The Motley Fool Discussion Boards
Investing/Strategies / Bonds & Fixed Income Investments
|Subject: Worst case for bond funds||Date: 5/21/2013 10:42 AM|
|Author: EsM30||Number: 34953 of 35400|
I don't have much experience with fixed income investments, so forgive my ignorance.
My parents recently moved a large amount of their savings from CDs and savings accounts to bond funds because they were tired of their low interest rates at the suggestion of a planner at their bank. They tend to do EVERYTHING at the wrong time because they are scared and think the next asset class will be safe. They lost a lot in stocks in the dot com era. Now they will never buy stocks again. They lost a lot in REITs after the real estate bubble (since real estate is safe, not like those stocks!) And now, they are just now deciding they can't stand their sub 1% interest and need to move into a bond fund because those are safe and have been doing so well.
I have no special knowledge of when our low interest rate environment will become an extended rising interest rate environment, but it seems possible that it could happen eventually.

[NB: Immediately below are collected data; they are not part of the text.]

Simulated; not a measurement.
{"formula": "BaCoNiGe2", "space_group": "I-4m2", "property": "magnetocrystalline anisotropy and orbital moments", "method": {"name": "r²SCAN with spin–orbit coupling, by second variation with a local stand-in for r²SCAN's exchange–correlation kernel in the spins' response", "program": "dft", "known_error": "On 20 ferromagnetic metals in our tests, given their measured structures and orders, it had the measured easy direction for 15 and the anisotropy constant within a factor of two for 10, but another order can reverse its sign."}, "notes": ["In the calculated order, spins are opposed in all of the Co–Co pairs at 4.14 Å and in none at 5.85 Å. The real crystal's pattern can be another.", "Orbital moments are means over a site's atoms, within atomic spheres, in second variation, and positive where parallel to the atom's spin.", "The finest k-mesh has 2,048 points, with 117 empty bands and a smearing of 0.1 eV.", "The anisotropy is for 0 K, and includes the dipolar energy. We haven't tested the orbital moments against measurements.", "The remaining notes are on the crystal's structure and ground state.", "r²SCAN puts the magnetic metals Cr, Fe and Co too low in energy beside many of their compounds, so one that has been made can seem unstable, most of all where that element is among its competing phases.", "r²SCAN can give a metal moments that are too large, or that the real one lacks, and can choose the wrong order."], "caution": "Some of these results are doubtful; see the notes after them.", "values": {"anisotropy_constant_MJ_per_m3": 0.098, "anisotropy_energy_meV_per_magnetic_atom": 0.062, "easy_axis": "[110]", "hard_axis": "c", "direction_is_clear_of_the_k_point_error": true, "orbital_moments_μB": {"spins along [110]": {"Co": 0.071}, "spins along [1 −1 0]": {"Co": 0.07}}}, "structure": {"cell": {"a": 4.138, "c": 11.841}, "sites": [["Ba", "2a", 0, 0, 0], ["Co", "2c", 0, 0.5, 0.25], ["Ni", "2d", 0, 0.5, 0.75], ["Ge", "4e", 0, 0, 0.3419]], "relaxed_in": "r²SCAN", "starting_structure": "a calculated one from the Alexandria database"}, "ground_state": {"method": "r²SCAN", "program": "dft", "energy_above_hull_meV_per_atom": 30, "magnetic_order": "antiferromagnetic"}, "notes_on_the_results": {"notes": ["Spin–orbit coupling is added to the collinear state by second variation. In r²SCAN the spin moments within atomic spheres are Co ±1.42 μB.", "The easiest direction is [110]. Spins along [1 −1 0] cost 0.062 meV per magnetic atom more, and along c, the hardest, 0.208. The barrier between the first two is K = 0.098 MJ/m³, to within about 0.006 from the k-points and their smearing. The order has less symmetry than the crystal, and this is for the domain whose spins are reversed by the shortest step along [1 −1 1] and kept by that along [111].", "In meV per magnetic atom, the energy along [1 −1 0] less that along [110] is made of +0.062 from spin–orbit coupling in second variation and +0.001 from the dipolar fields of every atom's moment (without a sample's shape). Half the change in each element's spin–orbit energy is Ba +0.007, Co +0.029, Ni +0.004, Ge +0.021. That splits what two elements cause together equally between them, and would add up to the first part if second order were exact.", "The DFT code's own check of how the spins respond is poor here, so second variation may be far off a self-consistent result."]}, "run_times": {"this_property": ["r²SCAN single point with force-theorem magnetic anisotropy, 2 runs (10 atoms, 256 k-points, spin-polarised): 2.0 min and 5.8 min (2,048-point k-mesh for the non-self-consistent bands) on 16 vCPUs (AMD EPYC).", "pymatgen, Ewald sums of magnetic dipoles: 1 s on 4 vCPUs (AMD EPYC).", "Together these used 2.1 vCPU-hours."]}}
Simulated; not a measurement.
{"formula": "NaLaS2", "space_group": "R-3m", "property": "Bader charges", "method": {"name": "r²SCAN+rVV10, with Bader's analysis of the density", "program": "our DFT code", "known_error": "In our tests on over 100 crystals, our DFT code's and VASP's mean charges of an element differed by 0.01 e in the median, and by about 0.3 e at most, in perchlorates, where our DFT code's match a calculation with all the electrons."}, "notes": ["A Bader charge is not an oxidation state: in a salt it's usually smaller, and in an alloy it also counts how the atoms share the space.", "Our own script averages the atoms' charges, and gives any maximum of the density on a bond between two like atoms of a non-metal or metalloid to those atoms.", "The remaining notes are on the crystal's structure and ground state.", "The gap in r²SCAN+rVV10 is typically 20 to 30% too narrow, by our tests."], "values": {"mean_charges_e": {"Na": 0.87, "La": 1.91, "S": -1.39}, "mean_basin_volumes_Å3": {"Na": 9.6, "La": 21.1, "S": 34.9}}, "structure": {"cell": {"a": 4.208, "c": 19.646}, "sites": [["Na", "3a", 0, 0, 0], ["La", "3b", 0, 0, 0.5], ["S", "6c", 0, 0, 0.2464]], "relaxed_in": "r²SCAN+rVV10", "starting_structure": "a calculated one from the Alexandria database"}, "ground_state": {"method": "r²SCAN+rVV10", "program": "our DFT code", "energy_above_hull_meV_per_atom": 0, "magnetic_order": "none"}, "run_times": {"this_property": ["Our DFT code, r²SCAN+rVV10 single point with Bader charges (4 atoms, 392 k-points): 10 s on 4 vCPUs (Intel Xeon)."]}}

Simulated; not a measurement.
{"formula": "MgRhB", "space_group": "P6_222", "property": "plasma frequency and Fermi velocity", "method": {"name": "r²SCAN", "program": "The DFT code and BoltzTraP2 26.3.1", "known_error": "In our tests on 28 metals, its plasma frequencies missed the measured ones by 13% in the median and were mostly too high, most of all in the magnets Fe and FeSn, at 1.7 and 2.6 times the measured."}, "notes": ["BoltzTraP2 interpolated the bands from 84 irreducible k-points. The sums over the Fermi surface are at 300 K, without spin–orbit coupling. The plasma frequency is Drude's, unscreened. All electrons are taken to have one mean free path λ, which isn't calculated. Correlations that make electrons heavier are left out."], "values": {"plasma_frequency_eV": 2.05, "rms_fermi_velocity_1e5_m_per_s": 3.0, "resistivity_times_mean_free_path_1e-16_ohm_m2": 37.2, "lowest_plasma_frequency_eV": 1.69, "highest_plasma_frequency_eV": 2.21, "resistivity_times_mean_free_path_along_best_axis_1e-16_ohm_m2": 31.2, "resistivity_times_mean_free_path_along_worst_axis_1e-16_ohm_m2": 60.5}, "structure": {"cell": {"a": 5.234, "c": 9.416}, "sites": [["Mg", "3a", 0, 0, 0], ["Mg", "3d", 0.5, 0, 0.5], ["Rh", "6f", 0.5, 0, 0.2141], ["B", "6i", 0.4006, 0.8012, 0]], "relaxed_in": "r²SCAN", "starting_structure": "a calculated one from the Open Quantum Materials Database"}, "ground_state": {"method": "r²SCAN", "program": "dft", "energy_above_hull_meV_per_atom": 0, "magnetic_order": "none"}, "notes_on_the_results": {"notes": ["The plasma frequency is 2.21 eV in the ab plane and 1.69 along c, with a root mean square of 2.05. On their own k-mesh, these sums have 0.22 states per eV and atom at the Fermi level.", "The resistivity times λ is 31.2 × 10⁻¹⁶ Ω m² in the ab plane and 60.5 along c, with a harmonic mean of 37.2."]}, "run_times": {"this_property": ["r²SCAN single point with band energies, 3 runs (18 atoms, 320 k-points): from 14 s (bands at 36 k-points) to 42 s (bands at 320 k-points) on 16 vCPUs (AMD EPYC), summing to 76 s.", "BoltzTraP2, band interpolation and Boltzmann transport, 2 runs (18 atoms, 6 bands): 2 s (84 irreducible k-points) and 3 s (36 irreducible k-points) on 4 vCPUs (AMD EPYC).", "Together these used 21 vCPU-minutes."]}}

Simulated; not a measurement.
{"formula": "CeAgCl5", "space_group": "C2/c", "property": "effective masses", "method": {"name": "r²SCAN+rVV10 without spin–orbit coupling or phonons, as the bare bands' conductivity masses, averaged over each edge's carriers at 300 K", "program": "The DFT code and BoltzTraP2 26.3.1"}, "notes": ["A carrier's mass is the harmonic mean over directions.", "The distance to the next band is the least at one k-point, among the states within 0.1 eV of the edge.", "Values are capped at 50 mₑ. A heavier mass is only rough, and the interpolation's noise can make it far too light.", "Coordinates of k are in the reciprocal axes of the conventional cell.", "The remaining notes are on the crystal's structure and ground state.", "r²SCAN+rVV10 puts Cu's and Ag's filled d levels too high, so such a compound's gap is typically 1 to 2 eV too narrow, and can close."], "caution": "Some of these results are doubtful; see the notes after them.", "structure": {"cell": {"a": 6.673, "b": 12.624, "c": 9.635, "beta": 107.26}, "sites": [["Ag", "4e", 0, 0.0082, 0.25], ["Ce", "4c", 0.25, 0.25, 0], ["Cl", "4e", 0, 0.6619, 0.25], ["Cl", "8f", 0.0636, 0.1414, 0.4645], ["Cl", "8f", 0.1583, 0.4077, 0.1418]], "relaxed_in": "r²SCAN+rVV10", "starting_structure": "a calculated one from the Alexandria database"}, "values": {"electron_mass_mₑ": "over 50", "electron_masses_by_direction_mₑ": {"along [101]": "over 50", "along b": "over 50", "at 22° from a": "over 50"}, "electron_density_of_states_mass_mₑ": "over 50", "conduction_bottom_at": "Γ", "distance_to_the_next_conduction_band_eV": 0.0, "hole_mass_mₑ": 6.0, "hole_masses_by_direction_mₑ": {"at 14° from c": 3.1, "along b": 9.7, "at 14° from the normal to the bc plane": 13}, "hole_density_of_states_mass_mₑ": 6.8, "effective_density_of_valence_states_at_300_K_per_cm3": 4.5e+20, "valence_top_at": "zone-boundary point k = (0, 1, 0)", "distance_to_the_next_valence_band_eV": 0.04}, "ground_state": {"method": "r²SCAN+rVV10", "program": "dft", "energy_above_hull_meV_per_atom": 47, "magnetic_order": "none"}, "notes_on_the_results": {"notes": ["The conduction band comes within 0.02 eV of its bottom at the zone-boundary point k = (0, 1, 0) too.", "Electrons, whose edge lies at Γ: 190 mₑ along [101], 3000 along b and 3600 at 22° from a, with a harmonic mean of 520. Their band comes within 0.02 eV of that edge at the zone-boundary point k = (0, 1, 0), where the gap counts as direct. Their density-of-states mass, with all bands and valleys, is 51 mₑ. At the edge's own wavevector, the next band lies 0.01 eV higher. Among the states within 0.1 eV of the edge, that vertical distance falls to zero.", "With spin–orbit coupling the conduction bottom is at the zone-boundary point k = (0.5, 0.5, −0.5), so the electrons' masses may differ from these.", "The gap of these bands, 0.94 eV, is well under HSE06's with spin–orbit coupling, 1.95, so their edges may be other states than the real ones, or have other shapes.", "The conduction band may be cerium's 4f, which r²SCAN misplaces."], "on_the_method": {"known_error": "We have no test on bands as narrow as its electrons' and holes', whose masses depend strongly on the functional, and whose real carriers often hop as small polarons."}}, "run_times": {"this_property": ["r²SCAN+rVV10 single point with band energies, 6 runs (14 atoms, 80 k-points): from 8 s (bands at 55 k-points) to 26 s (bands at 320 k-points) on 16 vCPUs, summing to 95 s.", "BoltzTraP2, band interpolation and Boltzmann transport (14 atoms, 19 bands, 248 irreducible k-points): 10 s on 4 vCPUs (AMD EPYC).", "Together these used 26 vCPU-minutes."]}}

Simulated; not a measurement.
{"formula": "RhPd6Ag", "space_group": "P4/mmm", "property": "magnetocrystalline anisotropy and orbital moments", "method": {"name": "r²SCAN with spin–orbit coupling, by second variation with a local stand-in for r²SCAN's exchange–correlation kernel in the spins' response", "program": "dft", "known_error": "On 20 ferromagnetic metals in our tests, given their measured structures and orders, it had the measured easy direction for 15 and the anisotropy constant within a factor of two for 10, but another order can reverse its sign."}, "notes": ["Orbital moments are means over a site's atoms, within atomic spheres, in second variation, and positive where parallel to the atom's spin.", "The anisotropy field is 2K/M, the magnetic hardness is √(K/μ₀M²), and the bound on the energy product is for a coercivity as large as that field.", "The finest k-mesh has 11,664 points, with 77 empty bands and a smearing of 0.1 eV.", "The anisotropy is for 0 K, and includes the dipolar energy. We haven't tested the orbital moments against measurements.", "An element's sites are numbered as they come in the structure.", "The remaining notes are on the crystal's structure and ground state.", "r²SCAN can give a metal moments that are too large, or that the real one lacks, and can choose the wrong order."], "caution": "The crystal's structure or ground state is in some doubt; see the notes after the results.", "structure": {"cell": {"a": 3.926, "c": 7.85}, "sites": [["Rh", "1a", 0, 0, 0], ["Pd", "1c", 0.5, 0.5, 0], ["Pd", "1d", 0.5, 0.5, 0.5], ["Pd", "4i", 0, 0.5, 0.2434], ["Ag", "1b", 0, 0, 0.5]], "relaxed_in": "r²SCAN", "starting_structure": "a calculated one from the Alexandria database"}, "values": {"anisotropy_constant_MJ_per_m3": 0.96, "anisotropy_energy_meV_per_magnetic_atom": 0.73, "easy_axis": "c", "direction_is_clear_of_the_k_point_error": true, "anisotropy_field_T": 6.9, "magnetic_hardness_parameter": 3.12, "bound_on_the_energy_product_kJ_per_m3": 25, "spin_magnetisation_T": 0.35, "orbital_moments_μB": {"spins along c": {"Rh": 0.096, "Pd1": 0.054, "Pd2": 0.026, "Pd3": 0.042}, "spins along a": {"Rh": 0.094, "Pd1": 0.05, "Pd2": 0.036, "Pd3": 0.039}}}, "ground_state": {"method": "r²SCAN", "program": "dft", "energy_above_hull_meV_per_atom": 38, "magnetic_order": "ferromagnetic"}, "notes_on_the_results": {"notes": ["Spin–orbit coupling is added to the collinear state by second variation. In r²SCAN the spin moments within atomic spheres are Rh 1.37, Pd1 0.49, Pd2 0.29, Pd3 0.42 μB. The magnetic atoms are taken to be those of Rh.", "The easy axis is c. Spins at right angles to it, along a, cost 0.73 meV per magnetic atom more, so K = 0.96 MJ/m³, to within about 0.19 from the k-points and their smearing.", "In meV per magnetic atom, the energy along a less that along c is made of +0.74 from spin–orbit coupling in second variation and −0.01 from the dipolar fields of every atom's moment (without a sample's shape). Half the change in each element's spin–orbit energy is Rh +0.61, Pd +0.09, Ag +0.01. That splits what two elements cause together equally between them, and would add up to the first part if second order were exact.", "The remaining notes are on the crystal's structure and ground state.", "The ground state leaves out spin–orbit coupling, which is strong on Rh, and can change or remove the moments, and with them the order and any gap."]}, "run_times": {"this_property": ["r²SCAN single point with force-theorem magnetic anisotropy (8 atoms, 432 k-points, spin-polarised): 1.7 min on 4 vCPUs (AMD EPYC).", "r²SCAN single point with force-theorem magnetic anisotropy, 2 runs (8 atoms, 432 k-points, spin-polarised): 73 s (3,456-point k-mesh for the non-self-consistent bands) and 3.1 min (11,664-point k-mesh for the non-self-consistent bands) on 16 vCPUs (AMD EPYC).", "pymatgen, Ewald sums of magnetic dipoles: 1 s on 4 vCPUs (AMD EPYC).", "Together these used 76 vCPU-minutes."]}}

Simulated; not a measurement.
{"formula": "Ba2Au3Zn4Al", "space_group": "P-4m2", "property": "plasma frequency and Fermi velocity", "method": {"name": "r²SCAN", "program": "The DFT code and BoltzTraP2 26.3.1", "known_error": "In our tests on 28 metals, its plasma frequencies missed the measured ones by 13% in the median and were mostly too high, most of all in the magnets Fe and FeSn, at 1.7 and 2.6 times the measured."}, "notes": ["BoltzTraP2 interpolated the bands from 1507 irreducible k-points. The sums over the Fermi surface are at 300 K, without spin–orbit coupling. The plasma frequency is Drude's, unscreened. All electrons are taken to have one mean free path λ, which isn't calculated. Correlations that make electrons heavier are left out."], "values": {"plasma_frequency_eV": 4.03, "rms_fermi_velocity_1e5_m_per_s": 5.33, "resistivity_times_mean_free_path_1e-16_ohm_m2": 18.1, "lowest_plasma_frequency_eV": 2.75, "highest_plasma_frequency_eV": 4.54, "resistivity_times_mean_free_path_along_best_axis_1e-16_ohm_m2": 14.4, "resistivity_times_mean_free_path_along_worst_axis_1e-16_ohm_m2": 36.9}, "structure": {"cell": {"a": 4.528, "c": 10.991}, "sites": [["Ba", "2g", 0, 0.5, 0.2511], ["Au", "1a", 0, 0, 0], ["Au", "2g", 0, 0.5, 0.6264], ["Zn", "1c", 0.5, 0.5, 0.5], ["Zn", "1d", 0, 0, 0.5], ["Zn", "2g", 0, 0.5, 0.8748], ["Al", "1b", 0.5, 0.5, 0]], "relaxed_in": "r²SCAN", "starting_structure": "a calculated one from the Alexandria database"}, "ground_state": {"method": "r²SCAN", "program": "dft", "energy_above_hull_meV_per_atom": 60, "magnetic_order": "none"}, "notes_on_the_results": {"notes": ["The plasma frequency is 4.54 eV in the ab plane and 2.75 along c, with a root mean square of 4.03. On their own k-mesh, these sums have 0.49 states per eV and atom at the Fermi level.", "The resistivity times λ is 14.4 × 10⁻¹⁶ Ω m² in the ab plane and 36.9 along c, with a harmonic mean of 18.1."]}, "run_times": {"this_property": ["r²SCAN single point with band energies (10 atoms, 196 k-points, bands at 42 k-points): 30 s on 4 vCPUs (AMD EPYC).", "r²SCAN single point with band energies, 9 runs (10 atoms, 196 k-points): from 14 s (bands at 105 k-points) to 40 s (bands at 320 k-points) on 16 vCPUs (AMD EPYC), summing to 4.6 min.", "BoltzTraP2, band interpolation and Boltzmann transport, 5 runs (10 atoms, 8 bands): from 4 s (42 irreducible k-points) to 18 s (1,507 irreducible k-points) on 4 vCPUs (Intel Xeon), summing to 41 s.", "Together these used 78 vCPU-minutes."]}}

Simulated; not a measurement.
{"formula": "Ba6H8S", "space_group": "R-3", "property": "electric field gradients and quadrupole couplings", "method": {"name": "r²SCAN", "program": "dft", "known_error": "In our tests on 74 crystals, none a known magnet or with a U, 83 quadrupole couplings lay typically 10% from the measured ones, but small ones can be far off, and in four salts with nearly degenerate d orbitals Fe's Mössbauer splittings were mostly 1.6 to 3 times too large."}, "notes": ["The gradients are for atoms at rest. Vzz is the tensor's principal value of largest size. A coupling is the size of eQVzz/h, for the isotope's tabulated quadrupole moment Q (Stone, IAEA, INDC(NDS)-0833, 2021). A site's number counts its element's sites in the structure's order.", "The gradients are those of the magnetic state, whose order, uneven filling of the orbitals or slight distortion can give a site a gradient or an asymmetry that the structure's symmetry forbids. Where it makes a site's atoms differ, the largest is given. An NQR line leaves out the hyperfine field of that order, which would split it.", "Our tests had no ²H.", "The remaining notes are on the crystal's structure and ground state.", "r²SCAN can give a metal moments that are too large, or that the real one lacks, and can choose the wrong order."], "caution": "Some of these results are doubtful; see the notes after them.", "values": {"sites": {"Ba": {"Vzz_1e21_V_per_m2": -9.08, "asymmetry": 0.59, "isotope": "137Ba", "quadrupole_coupling_size_MHz": 51.8, "highest_NQR_line_MHz": 27.4}, "H1": {"Vzz_1e21_V_per_m2": 0.0}, "H2": {"Vzz_1e21_V_per_m2": 0.02}, "S": {"Vzz_1e21_V_per_m2": -1.23, "asymmetry": 0.0, "Vzz_axis": "along c", "isotope": "33S", "quadrupole_coupling_size_MHz": 2.06, "highest_NQR_line_MHz": 1.03}}}, "structure": {"cell": {"a": 7.659, "c": 21.264}, "sites": [["Ba", "18f", 0.0018, 0.3385, 0.2458], ["H", "6c", 0, 0, 0.3341], ["H", "18f", 0.0029, 0.3404, 0.4538], ["S", "3a", 0, 0, 0]], "relaxed_in": "r²SCAN", "starting_structure": "a calculated one from the Alexandria database"}, "ground_state": {"method": "r²SCAN", "program": "dft", "energy_above_hull_meV_per_atom": 38, "magnetic_order": "ferromagnetic", "kind_of_order_is_decided_in_this_method": false}, "notes_on_the_results": {"notes": ["By Löwdin's projections, S's p orbital along the axis of Vzz holds 1.61 electrons, and the two across it 1.60 each on average. These counts move charge from anions to cations, so they compare only between sites with like neighbours, and to about 0.03 electron. In our tests an imbalance of under 0.2 electron followed the gradient poorly.", "At H1, Vzz is under 0.005 in size, and is counted as zero.", "At Ba and H2, a coarser mesh of k-points may change the gradient by up to a quarter, or by 0.04 × 10²¹ V/m² where it is small.", "At H2 the asymmetry comes out as 0.80, and 2H's coupling and highest NQR line as 0.0015 and 0.0014 MHz. Only Vzz is given as a value, and it shows only that the gradient is near zero, since in a metal so small a one may be mostly the k-mesh's noise.", "Where the asymmetry is near 1, Vzz's sign and axis say little.", "The remaining notes are on the crystal's structure and ground state.", "The magnetic order is undecided, since a rougher run with opposed spins, which are slight within the atomic spheres, ended near or below parallel spins and wasn't followed up."]}, "run_times": {"this_property": ["r²SCAN single point with electric field gradients, 2 runs (15 atoms, spin-polarised): 28 s (320 k-points) and 42 s (648 k-points) on 16 vCPUs (Intel Xeon).", "r²SCAN single point (15 atoms, 320 k-points, spin-polarised): 39 s on 16 vCPUs (Intel Xeon).", "Together these used 29 vCPU-minutes."]}}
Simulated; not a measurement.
{"formula": "TlSeO2F", "space_group": "P2_1/m", "property": "orbital make-up of the electronic states", "method": {"name": "r²SCAN+rVV10, with Löwdin's projections of the states", "program": "our DFT code", "known_error": "In our tests on 61 crystals, our DFT code and VASP agreed within 0.05 eV on a centre and 1 point on a share nine times in ten, but another choice of orbitals often changes a share by 10 to 60% of itself, and typically moves a centre by 0.1 eV, or by 0.3 for an early metal's d and 0.7 for a metal's p."}, "notes": ["Our DFT code projects the states on free atoms' orbitals, made orthogonal by Löwdin's method, and our own script averages over energy, so counts and shares are approximate.", "A shell's centre is the mean energy of the middle 80% of its filled states, over all its element's atoms, and its marks are the means around their 10% and 90% points. Its count includes its share of the bonds, so a formally empty shell has one too.", "What a shell has below the lowest energy that is counted, as in the 2s bands of N, O and F, is left out, so its count can be short.", "Energies are from the valence-band top, and states are counted down to −12 eV, or −17 for Tl 6s. A shell may have gaps between its marks, so its centre is a mean and needn't be a level. Weight in a distant band can pull a mark far out, and the centre too.", "The shares of the highest filled and the lowest empty state are means over any states that are degenerate with them. Those within 0.3 eV can differ, since a flatter band nearby can outweigh that state.", "The rest of the states lies in shells that aren't named, such as most elements' outer s, or in no orbital, as between the atoms.", "These states are calculated without spin–orbit coupling, which would split Se 4p and Tl 6p.", "The remaining notes are on the crystal's structure and ground state.", "The gap in r²SCAN+rVV10 is typically 20 to 30% too narrow, by our tests."], "values": {"filled_shells": {"Tl 6s": {"electrons_per_atom": 1.9, "centre_eV": -2.48, "lower_mark_eV": -5.1, "upper_mark_eV": -0.4}, "Tl 6p": {"electrons_per_atom": 0.5, "centre_eV": -3.27, "lower_mark_eV": -6.6, "upper_mark_eV": -1.1}, "Se 4p": {"electrons_per_atom": 2.1, "centre_eV": -5.14, "lower_mark_eV": -7.8, "upper_mark_eV": -1.8}, "O 2p": {"electrons_per_atom": 4.8, "centre_eV": -2.84, "lower_mark_eV": -6.1, "upper_mark_eV": -0.9}, "F 2p": {"electrons_per_atom": 5.5, "centre_eV": -4.42, "lower_mark_eV": -6.9, "upper_mark_eV": -2.5}}, "shares_within_0.3_eV_of_the_valence_band_top_percent": {"O 2p": 52, "Tl 6s": 32, "F 2p": 4, "Se 4p": 4, "Tl 6p": 1, "the rest": 6}, "shares_within_0.3_eV_of_the_conduction_band_bottom_percent": {"Se 4p": 53, "O 2p": 23, "Tl 6p": 8, "F 2p": 7, "the rest": 8}, "shares_of_the_highest_filled_state_percent": {"O 2p": 53, "Tl 6s": 31, "F 2p": 4, "Se 4p": 4, "Tl 6p": 1, "the rest": 7}, "shares_of_the_lowest_empty_state_percent": {"Se 4p": 54, "O 2p": 21, "Tl 6p": 10, "F 2p": 7, "the rest": 8}}, "structure": {"cell": {"a": 4.549, "b": 6.083, "c": 7.159, "beta": 108.07}, "sites": [["Tl", "2e", 0.1952, 0.25, 0.334], ["Se", "2e", 0.3826, 0.25, 0.8589], ["O", "4f", 0.302, 0.0331, 0.7141], ["F", "2e", 0.8127, 0.25, 0.9035]], "relaxed_in": "r²SCAN+rVV10", "starting_structure": "a calculated one, made by putting other elements into a structure from the Materials Project or the Crystallography Open Database and relaxing it with the learned potential PET-OMat"}, "ground_state": {"method": "r²SCAN+rVV10", "program": "our DFT code", "energy_above_hull_meV_per_atom": 2, "magnetic_order": "none"}, "run_times": {"this_property": ["Our DFT code, r²SCAN+rVV10 single point with density of states (10 atoms, 96 k-points, 936-point k-mesh for the density of states): 32 s on 16 vCPUs (Intel Xeon)."]}}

I am certain my parents are not willing to risk their principal for a higher current income. (They do not care when I explain real versus nominal losses, they are very emotional about money.) What is the worst case for a bond fund holder with no plans to reinvest any income received? Financial planners love to point to the last 10 years of returns, but they gloss over discussion of what could happen. I asked my mother if the planner mentioned that she could lose some of her principal and she said that he did explain that but that "they buy and sell all the time so they would end up buying the higher yield investments." Of course they do.. the buying and selling is the only cause of the loss in nominal value.
Sorry, I buried my question in a wall of text:
What is the worst case for a bond fund holder with no plans to reinvest any income received? What happened to someone who bought into bond funds at the worst time in the 1970s, for instance?